• _Problem statement_:
Please check statements (a), (b) and (c) against the article about the app and Celebrity Net Worth. For each one, answer yes or no according to whether it agrees with the article, and quote the words that decide it.
(a) When Celebrity Net Worth first launched, the writer hoped it would someday bring in $5000 a month from ad revenue.
(b) The writer was still employed full time when the site first launched.
(c) The site grew big enough for the writer to leave the job completely.

• _Reading text_:
============
Imagine Making $50,000 A Day From An App… Then Shutting It Down. That's What This Guy Did

By on February 8, 2014 in ArticlesEntertainment

A couple of years ago when I first launched Celebrity Net Worth, my dream was that someday it would make $2000 a month from ad revenue. At the time, I was still working a full time day job and had to work on the site in my free time, at night and on weekends. Most people reading this right now will probably agree that an extra $2000 a month can change your life. For me, that was enough money to cover my rent and bills with a little bit left over for food and drinks. If I ever got fired from my day job, or decided to quit, I'd have a nice cushion to make the transition a thousand times less painful. Actually two thousand times less painful. It was a modest but achievable goal. Little did I know that eventually CNW would be big enough to actually allow me to quit my job entirely! As you can imagine, this has been one of the greatest blessings of my life, and I will do whatever it takes to make this dream scenario last for as long as possible. That's why I was absolutely shocked to hear about what is going on with the mobile game "Flappy Bird".
============
• _Records shown_:

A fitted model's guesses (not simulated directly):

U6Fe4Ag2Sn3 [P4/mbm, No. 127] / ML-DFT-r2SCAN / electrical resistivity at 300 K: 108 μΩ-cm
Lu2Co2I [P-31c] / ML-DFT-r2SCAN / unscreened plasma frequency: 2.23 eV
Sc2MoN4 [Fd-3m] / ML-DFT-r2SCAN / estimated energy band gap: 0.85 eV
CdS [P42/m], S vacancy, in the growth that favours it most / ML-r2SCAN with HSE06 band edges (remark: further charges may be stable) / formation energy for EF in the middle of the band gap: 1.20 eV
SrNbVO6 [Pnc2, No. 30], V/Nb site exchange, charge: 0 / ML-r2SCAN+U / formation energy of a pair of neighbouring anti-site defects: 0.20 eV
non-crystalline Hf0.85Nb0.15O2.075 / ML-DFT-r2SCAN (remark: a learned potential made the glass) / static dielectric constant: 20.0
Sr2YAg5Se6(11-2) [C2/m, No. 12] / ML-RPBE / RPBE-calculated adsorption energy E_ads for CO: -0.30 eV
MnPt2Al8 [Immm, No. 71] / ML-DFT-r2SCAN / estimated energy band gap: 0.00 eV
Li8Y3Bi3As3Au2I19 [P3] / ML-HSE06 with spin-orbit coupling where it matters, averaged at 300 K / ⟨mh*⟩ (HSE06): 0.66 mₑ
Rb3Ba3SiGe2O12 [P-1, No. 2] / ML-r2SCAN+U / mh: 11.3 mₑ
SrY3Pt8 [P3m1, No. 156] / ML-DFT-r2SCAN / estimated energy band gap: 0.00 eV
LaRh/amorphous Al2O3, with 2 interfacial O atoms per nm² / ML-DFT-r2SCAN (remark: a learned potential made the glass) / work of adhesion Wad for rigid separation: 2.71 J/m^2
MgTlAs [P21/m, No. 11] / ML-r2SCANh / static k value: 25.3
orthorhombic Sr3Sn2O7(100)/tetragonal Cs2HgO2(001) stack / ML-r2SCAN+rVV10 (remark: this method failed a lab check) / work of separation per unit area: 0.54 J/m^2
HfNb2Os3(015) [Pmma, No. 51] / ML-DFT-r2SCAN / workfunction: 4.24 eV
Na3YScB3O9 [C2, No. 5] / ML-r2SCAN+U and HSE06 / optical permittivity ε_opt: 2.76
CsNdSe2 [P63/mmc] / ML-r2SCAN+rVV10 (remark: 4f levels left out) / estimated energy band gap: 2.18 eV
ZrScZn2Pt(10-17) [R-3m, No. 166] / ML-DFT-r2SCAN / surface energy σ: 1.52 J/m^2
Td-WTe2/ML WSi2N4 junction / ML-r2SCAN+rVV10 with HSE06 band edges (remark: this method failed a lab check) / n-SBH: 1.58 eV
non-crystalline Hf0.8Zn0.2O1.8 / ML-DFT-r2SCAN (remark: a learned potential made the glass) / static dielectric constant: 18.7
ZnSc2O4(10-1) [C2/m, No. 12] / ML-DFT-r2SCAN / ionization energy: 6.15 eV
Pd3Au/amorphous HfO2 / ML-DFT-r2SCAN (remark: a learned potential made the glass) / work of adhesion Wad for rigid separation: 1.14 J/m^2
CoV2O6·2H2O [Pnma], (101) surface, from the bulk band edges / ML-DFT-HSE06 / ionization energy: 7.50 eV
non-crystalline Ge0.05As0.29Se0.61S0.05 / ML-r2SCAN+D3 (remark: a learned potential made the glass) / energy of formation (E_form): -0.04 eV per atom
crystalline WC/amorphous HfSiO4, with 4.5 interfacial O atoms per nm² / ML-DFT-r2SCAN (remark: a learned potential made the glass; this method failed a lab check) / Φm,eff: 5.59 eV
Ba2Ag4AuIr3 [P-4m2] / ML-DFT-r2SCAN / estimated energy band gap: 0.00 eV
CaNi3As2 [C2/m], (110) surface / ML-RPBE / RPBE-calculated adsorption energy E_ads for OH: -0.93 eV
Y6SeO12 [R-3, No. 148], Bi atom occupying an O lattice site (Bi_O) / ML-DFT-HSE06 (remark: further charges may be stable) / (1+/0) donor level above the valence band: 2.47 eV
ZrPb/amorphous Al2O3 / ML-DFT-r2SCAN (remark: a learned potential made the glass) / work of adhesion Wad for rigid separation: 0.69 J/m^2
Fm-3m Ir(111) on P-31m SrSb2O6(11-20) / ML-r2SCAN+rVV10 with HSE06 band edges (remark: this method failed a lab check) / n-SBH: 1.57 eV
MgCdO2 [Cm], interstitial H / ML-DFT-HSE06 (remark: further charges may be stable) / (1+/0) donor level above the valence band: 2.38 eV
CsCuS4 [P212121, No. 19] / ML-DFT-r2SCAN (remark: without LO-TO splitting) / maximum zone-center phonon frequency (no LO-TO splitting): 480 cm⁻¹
============
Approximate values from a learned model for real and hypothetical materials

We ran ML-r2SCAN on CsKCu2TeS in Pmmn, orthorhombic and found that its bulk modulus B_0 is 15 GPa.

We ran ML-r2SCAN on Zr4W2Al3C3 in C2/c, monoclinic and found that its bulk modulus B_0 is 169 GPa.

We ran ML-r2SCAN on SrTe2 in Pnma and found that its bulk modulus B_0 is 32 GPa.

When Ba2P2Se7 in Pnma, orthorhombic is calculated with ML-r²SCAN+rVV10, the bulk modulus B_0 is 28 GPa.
============
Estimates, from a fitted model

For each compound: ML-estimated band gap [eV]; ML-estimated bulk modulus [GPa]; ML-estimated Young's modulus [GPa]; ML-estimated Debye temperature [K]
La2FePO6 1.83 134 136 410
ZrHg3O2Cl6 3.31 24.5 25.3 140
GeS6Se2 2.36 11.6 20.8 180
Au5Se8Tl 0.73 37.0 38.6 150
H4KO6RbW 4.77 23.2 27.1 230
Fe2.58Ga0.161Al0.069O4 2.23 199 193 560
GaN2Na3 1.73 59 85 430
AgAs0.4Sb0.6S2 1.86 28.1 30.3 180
============
• _Task result_:
(a) No: "my dream was that someday it would make $2000 a month from ad revenue"
(b) Yes: "At the time, I was still working a full time day job"
(c) Yes: "eventually CNW would be big enough to actually allow me to quit my job entirely"